- DOCUMENT SECTION:
__________________________________________________

Our View: Public should speak up on facility contract

The draft service contract for a proposed Regional Water Reclamation Facility is 219 pages long. The contract, if approved, will be between Spokane County and CH2M HILL, the company the county chose to design, build and run the sewage treatment facility.

The contract isn’t an easy read. A typical sentence: “No certification of Provisional Acceptance by the Company pursuant to Section 6.6 shall limit or otherwise affect any of the County’s rights under this Service Contract.”

Chances are good that the only people who have read it thoroughly are members of environmental groups, county utility officials, county leaders and other elected officials from Eastern Washington communities.

So, county citizens who “flush and forget” what happens in their toilets might be temped to flush and forget the fact that on Nov. 18, county commissioners are seeking citizen input on the proposed contract. Here are some reasons why citizens should respond:

 If approved, the treatment plant – estimated cost between $170 million and $210 million – will be one of the biggest public projects undertaken by the county. (The only project potentially more expensive? A new county jail. Estimated tab: $245 million.)

 Taxpayers will pay for the treatment plant. No one is yet predicting how much the county’s sewer rates will rise, but everyone is predicting they will.

 There will be “translators” at the meeting to explain the contract in plain language. County utility staffers can explain why they think the county needs the plant. The city of Spokane processes the county’s waste but will run out of plant capacity to do so by 2014. A county wastewater treatment plant will allow more homes to get off septic tanks that now sit above the aquifer. And a new plant will allow the county to grow.

On the opposing side, environmental groups will explain their concerns. For instance, in a recent letter to commissioners, the Sierra Club Upper Columbia River Group wrote: “The County’s technology of choice, MBR or membrane bio-reactor treatment, will not remove phosphorus – the critical problem for the Spokane River – to necessary levels.”

The meeting won’t be as warm and fuzzy as a community meeting on parks or pools. But how a community handles what it flushes down the toilet can determine its future.

__________________________________________________

- ACTION ITEM: In the editorial on the proposed water reclamation facility contract, which company did Spokane County choose to design, build and run the sewage treatment facility?

__________________________________________________

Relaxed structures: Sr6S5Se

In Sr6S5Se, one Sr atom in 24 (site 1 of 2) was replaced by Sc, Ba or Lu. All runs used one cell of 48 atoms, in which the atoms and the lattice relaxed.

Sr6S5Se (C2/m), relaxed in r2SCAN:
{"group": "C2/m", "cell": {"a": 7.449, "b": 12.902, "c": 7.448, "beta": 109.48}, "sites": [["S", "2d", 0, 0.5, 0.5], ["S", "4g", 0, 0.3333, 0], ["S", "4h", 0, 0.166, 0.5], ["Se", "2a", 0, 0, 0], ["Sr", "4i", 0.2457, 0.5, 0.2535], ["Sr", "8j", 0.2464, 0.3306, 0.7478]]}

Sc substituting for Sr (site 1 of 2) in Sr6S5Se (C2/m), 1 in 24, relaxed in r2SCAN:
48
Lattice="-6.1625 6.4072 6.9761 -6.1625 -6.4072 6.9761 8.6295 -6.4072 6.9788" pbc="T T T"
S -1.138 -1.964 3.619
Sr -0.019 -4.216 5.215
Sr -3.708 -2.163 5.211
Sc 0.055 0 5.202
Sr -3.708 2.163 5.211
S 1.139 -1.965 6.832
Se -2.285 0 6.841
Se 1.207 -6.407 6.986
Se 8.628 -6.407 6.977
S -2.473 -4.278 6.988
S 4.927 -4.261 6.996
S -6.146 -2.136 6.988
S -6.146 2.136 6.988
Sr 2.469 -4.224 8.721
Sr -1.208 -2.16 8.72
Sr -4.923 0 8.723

__________________________________________________

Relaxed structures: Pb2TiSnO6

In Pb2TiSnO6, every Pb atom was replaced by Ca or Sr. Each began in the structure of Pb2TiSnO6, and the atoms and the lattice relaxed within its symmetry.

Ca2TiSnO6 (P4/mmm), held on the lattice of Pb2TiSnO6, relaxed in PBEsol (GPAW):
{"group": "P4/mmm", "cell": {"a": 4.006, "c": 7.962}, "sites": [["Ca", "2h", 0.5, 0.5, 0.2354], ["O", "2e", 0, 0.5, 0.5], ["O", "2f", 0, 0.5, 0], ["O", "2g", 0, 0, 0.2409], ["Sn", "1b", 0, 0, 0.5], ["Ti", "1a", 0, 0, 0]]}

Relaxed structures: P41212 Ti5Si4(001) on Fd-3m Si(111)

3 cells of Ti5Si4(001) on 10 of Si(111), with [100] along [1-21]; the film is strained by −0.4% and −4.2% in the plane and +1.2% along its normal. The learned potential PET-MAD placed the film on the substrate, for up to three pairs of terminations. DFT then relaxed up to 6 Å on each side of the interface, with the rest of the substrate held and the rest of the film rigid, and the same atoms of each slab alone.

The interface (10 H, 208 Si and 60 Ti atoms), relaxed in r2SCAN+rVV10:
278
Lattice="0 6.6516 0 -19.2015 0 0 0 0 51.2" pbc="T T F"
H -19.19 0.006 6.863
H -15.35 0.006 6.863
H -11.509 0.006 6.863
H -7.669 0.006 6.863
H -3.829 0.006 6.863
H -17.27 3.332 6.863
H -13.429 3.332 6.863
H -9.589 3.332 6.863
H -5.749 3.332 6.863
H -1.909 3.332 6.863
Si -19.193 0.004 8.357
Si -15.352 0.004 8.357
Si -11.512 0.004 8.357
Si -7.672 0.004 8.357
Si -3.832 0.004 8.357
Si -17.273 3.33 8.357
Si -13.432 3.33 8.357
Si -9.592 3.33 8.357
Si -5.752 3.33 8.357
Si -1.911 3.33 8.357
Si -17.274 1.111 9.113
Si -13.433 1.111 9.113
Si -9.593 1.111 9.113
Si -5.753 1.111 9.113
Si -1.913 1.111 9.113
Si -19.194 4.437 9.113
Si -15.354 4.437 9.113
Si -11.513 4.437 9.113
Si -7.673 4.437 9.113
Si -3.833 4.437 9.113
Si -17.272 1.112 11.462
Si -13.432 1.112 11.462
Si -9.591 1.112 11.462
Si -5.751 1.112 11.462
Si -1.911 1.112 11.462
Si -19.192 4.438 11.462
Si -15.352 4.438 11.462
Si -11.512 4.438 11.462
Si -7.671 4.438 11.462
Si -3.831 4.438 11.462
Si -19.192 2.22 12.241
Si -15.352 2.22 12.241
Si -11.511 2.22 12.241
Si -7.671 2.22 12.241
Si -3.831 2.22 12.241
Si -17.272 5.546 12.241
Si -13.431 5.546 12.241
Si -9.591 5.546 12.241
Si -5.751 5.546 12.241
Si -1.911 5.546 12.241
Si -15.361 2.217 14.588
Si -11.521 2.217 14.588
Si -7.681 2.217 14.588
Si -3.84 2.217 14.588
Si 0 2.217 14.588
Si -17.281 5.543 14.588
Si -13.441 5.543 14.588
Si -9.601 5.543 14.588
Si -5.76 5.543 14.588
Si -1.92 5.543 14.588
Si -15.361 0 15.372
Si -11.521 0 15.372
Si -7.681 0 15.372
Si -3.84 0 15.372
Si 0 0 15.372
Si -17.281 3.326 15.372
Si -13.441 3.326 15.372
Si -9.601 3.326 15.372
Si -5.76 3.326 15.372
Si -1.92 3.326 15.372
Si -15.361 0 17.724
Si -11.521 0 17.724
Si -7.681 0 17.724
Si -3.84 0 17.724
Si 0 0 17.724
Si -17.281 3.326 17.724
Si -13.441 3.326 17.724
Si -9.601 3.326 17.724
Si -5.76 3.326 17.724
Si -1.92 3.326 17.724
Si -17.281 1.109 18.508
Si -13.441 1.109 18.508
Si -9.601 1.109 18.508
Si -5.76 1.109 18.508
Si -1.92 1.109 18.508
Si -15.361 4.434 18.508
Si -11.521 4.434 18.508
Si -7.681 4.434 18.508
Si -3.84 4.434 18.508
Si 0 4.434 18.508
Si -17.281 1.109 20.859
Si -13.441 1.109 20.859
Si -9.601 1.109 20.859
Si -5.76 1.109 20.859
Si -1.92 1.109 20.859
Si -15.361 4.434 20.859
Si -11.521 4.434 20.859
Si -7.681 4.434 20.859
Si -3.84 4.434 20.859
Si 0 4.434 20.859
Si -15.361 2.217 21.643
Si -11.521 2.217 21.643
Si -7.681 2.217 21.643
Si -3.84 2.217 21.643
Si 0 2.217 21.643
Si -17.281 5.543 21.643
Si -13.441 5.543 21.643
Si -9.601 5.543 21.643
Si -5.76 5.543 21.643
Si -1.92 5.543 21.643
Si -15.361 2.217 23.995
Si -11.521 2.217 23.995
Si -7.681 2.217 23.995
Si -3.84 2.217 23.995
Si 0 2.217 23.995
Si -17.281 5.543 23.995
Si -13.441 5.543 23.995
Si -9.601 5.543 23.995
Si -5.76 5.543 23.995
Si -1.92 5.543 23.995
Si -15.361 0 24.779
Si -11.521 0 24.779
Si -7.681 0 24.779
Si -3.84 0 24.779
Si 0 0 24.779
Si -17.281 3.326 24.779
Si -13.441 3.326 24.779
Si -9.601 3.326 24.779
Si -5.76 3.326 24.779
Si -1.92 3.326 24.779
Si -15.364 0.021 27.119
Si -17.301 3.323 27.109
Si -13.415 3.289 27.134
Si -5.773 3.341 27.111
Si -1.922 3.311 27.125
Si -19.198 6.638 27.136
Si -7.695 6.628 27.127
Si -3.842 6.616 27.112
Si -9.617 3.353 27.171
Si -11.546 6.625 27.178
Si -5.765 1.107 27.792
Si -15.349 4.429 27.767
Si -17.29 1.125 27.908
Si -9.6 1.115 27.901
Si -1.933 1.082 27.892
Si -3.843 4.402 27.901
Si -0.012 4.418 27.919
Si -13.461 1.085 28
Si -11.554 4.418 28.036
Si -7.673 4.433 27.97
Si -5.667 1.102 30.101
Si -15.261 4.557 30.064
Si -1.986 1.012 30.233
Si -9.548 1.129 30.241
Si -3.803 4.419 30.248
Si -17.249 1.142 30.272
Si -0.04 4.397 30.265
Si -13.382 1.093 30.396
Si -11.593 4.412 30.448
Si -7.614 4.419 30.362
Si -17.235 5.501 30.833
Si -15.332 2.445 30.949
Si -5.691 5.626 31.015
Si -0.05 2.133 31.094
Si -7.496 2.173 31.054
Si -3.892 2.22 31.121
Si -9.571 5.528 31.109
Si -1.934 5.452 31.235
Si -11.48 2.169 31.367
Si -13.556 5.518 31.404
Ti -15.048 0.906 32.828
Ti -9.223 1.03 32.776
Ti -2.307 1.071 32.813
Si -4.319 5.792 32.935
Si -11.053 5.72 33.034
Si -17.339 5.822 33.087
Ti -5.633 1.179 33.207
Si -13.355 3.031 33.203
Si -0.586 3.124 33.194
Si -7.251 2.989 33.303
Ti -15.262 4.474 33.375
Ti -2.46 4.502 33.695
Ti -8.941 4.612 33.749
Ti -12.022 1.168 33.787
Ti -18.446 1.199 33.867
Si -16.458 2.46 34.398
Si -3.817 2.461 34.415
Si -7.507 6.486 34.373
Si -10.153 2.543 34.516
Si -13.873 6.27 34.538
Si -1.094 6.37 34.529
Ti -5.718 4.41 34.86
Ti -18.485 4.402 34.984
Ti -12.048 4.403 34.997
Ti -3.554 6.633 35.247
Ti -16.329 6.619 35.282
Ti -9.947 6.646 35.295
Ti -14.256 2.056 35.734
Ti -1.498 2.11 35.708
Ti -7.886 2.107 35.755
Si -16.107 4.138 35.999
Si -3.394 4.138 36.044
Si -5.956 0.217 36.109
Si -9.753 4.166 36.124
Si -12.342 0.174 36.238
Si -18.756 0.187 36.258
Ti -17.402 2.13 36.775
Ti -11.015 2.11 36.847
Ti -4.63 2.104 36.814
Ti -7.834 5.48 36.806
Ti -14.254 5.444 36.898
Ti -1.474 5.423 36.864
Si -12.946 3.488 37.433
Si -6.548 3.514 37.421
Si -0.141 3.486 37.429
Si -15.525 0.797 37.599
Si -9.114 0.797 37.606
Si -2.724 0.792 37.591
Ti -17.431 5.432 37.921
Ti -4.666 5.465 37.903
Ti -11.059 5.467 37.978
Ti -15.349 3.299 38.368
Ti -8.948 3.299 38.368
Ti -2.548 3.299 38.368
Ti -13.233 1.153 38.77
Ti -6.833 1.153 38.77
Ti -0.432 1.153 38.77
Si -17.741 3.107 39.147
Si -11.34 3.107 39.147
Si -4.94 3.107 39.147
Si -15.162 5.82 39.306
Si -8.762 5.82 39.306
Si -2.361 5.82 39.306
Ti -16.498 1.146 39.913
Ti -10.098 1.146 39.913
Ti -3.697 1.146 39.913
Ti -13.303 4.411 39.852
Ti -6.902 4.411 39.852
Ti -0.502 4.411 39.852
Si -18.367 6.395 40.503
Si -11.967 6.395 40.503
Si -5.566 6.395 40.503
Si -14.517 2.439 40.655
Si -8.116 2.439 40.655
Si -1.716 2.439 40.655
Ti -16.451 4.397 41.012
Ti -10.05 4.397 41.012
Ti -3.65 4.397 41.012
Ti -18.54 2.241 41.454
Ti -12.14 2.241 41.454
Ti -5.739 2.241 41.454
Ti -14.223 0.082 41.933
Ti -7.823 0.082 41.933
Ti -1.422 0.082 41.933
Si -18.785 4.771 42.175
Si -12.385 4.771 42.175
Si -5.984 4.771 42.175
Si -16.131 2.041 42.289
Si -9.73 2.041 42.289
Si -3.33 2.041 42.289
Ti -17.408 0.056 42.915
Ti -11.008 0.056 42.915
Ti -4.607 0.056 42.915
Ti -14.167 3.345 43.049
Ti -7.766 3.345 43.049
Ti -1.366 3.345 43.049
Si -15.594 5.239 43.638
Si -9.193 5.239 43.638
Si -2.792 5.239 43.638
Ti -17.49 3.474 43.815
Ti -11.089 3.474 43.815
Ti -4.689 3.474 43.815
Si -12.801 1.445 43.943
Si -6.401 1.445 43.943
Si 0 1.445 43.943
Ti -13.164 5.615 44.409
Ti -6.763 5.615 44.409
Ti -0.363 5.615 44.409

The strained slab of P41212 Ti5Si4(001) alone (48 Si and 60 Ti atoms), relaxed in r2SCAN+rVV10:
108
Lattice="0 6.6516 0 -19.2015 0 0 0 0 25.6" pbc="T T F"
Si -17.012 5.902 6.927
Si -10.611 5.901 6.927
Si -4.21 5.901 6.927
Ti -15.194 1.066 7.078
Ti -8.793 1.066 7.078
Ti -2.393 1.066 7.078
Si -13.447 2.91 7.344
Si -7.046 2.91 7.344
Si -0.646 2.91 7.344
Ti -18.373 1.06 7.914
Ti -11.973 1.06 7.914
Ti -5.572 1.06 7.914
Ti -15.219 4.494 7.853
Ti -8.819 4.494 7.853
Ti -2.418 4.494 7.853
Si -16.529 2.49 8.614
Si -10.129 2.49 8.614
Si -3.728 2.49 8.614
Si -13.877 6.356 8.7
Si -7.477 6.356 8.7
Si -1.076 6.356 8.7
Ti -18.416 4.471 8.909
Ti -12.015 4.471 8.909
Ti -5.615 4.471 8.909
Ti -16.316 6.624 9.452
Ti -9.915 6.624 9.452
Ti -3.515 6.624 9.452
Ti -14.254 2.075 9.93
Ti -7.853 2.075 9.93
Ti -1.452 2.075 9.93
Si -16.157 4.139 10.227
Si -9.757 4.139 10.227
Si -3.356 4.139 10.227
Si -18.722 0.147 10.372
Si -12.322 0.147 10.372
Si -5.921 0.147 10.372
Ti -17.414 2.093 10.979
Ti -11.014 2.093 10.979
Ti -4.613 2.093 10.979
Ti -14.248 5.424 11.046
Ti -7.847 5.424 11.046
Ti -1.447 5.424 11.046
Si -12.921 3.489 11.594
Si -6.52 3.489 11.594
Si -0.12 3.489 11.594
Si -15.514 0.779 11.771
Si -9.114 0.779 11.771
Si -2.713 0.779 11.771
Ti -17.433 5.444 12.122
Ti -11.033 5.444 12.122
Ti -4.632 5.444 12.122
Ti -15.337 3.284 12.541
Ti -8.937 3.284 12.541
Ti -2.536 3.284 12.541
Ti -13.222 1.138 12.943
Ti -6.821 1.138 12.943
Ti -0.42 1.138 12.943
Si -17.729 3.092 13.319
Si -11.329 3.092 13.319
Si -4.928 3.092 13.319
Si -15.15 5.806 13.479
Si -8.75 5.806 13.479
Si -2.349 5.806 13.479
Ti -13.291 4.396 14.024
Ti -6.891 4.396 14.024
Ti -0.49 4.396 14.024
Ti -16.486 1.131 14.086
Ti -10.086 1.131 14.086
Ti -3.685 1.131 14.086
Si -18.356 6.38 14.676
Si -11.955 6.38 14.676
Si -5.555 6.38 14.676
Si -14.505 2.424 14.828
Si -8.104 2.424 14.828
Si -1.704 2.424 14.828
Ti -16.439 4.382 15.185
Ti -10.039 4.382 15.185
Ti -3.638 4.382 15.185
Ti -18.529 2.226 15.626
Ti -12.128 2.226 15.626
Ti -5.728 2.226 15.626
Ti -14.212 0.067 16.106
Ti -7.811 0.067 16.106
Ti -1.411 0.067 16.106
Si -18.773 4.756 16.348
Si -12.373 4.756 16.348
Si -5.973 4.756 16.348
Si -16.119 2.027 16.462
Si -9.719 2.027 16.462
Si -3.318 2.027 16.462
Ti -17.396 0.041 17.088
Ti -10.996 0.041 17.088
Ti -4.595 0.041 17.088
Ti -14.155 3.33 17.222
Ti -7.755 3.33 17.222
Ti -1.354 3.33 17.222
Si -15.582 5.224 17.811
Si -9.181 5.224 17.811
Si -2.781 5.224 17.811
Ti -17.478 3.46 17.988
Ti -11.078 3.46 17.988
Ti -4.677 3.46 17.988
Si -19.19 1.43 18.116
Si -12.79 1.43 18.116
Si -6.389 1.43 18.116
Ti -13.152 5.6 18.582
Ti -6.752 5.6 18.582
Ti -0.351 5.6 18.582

__________________________________________________

- ANSWER FOR THIS EXERCISE: CH2M HILL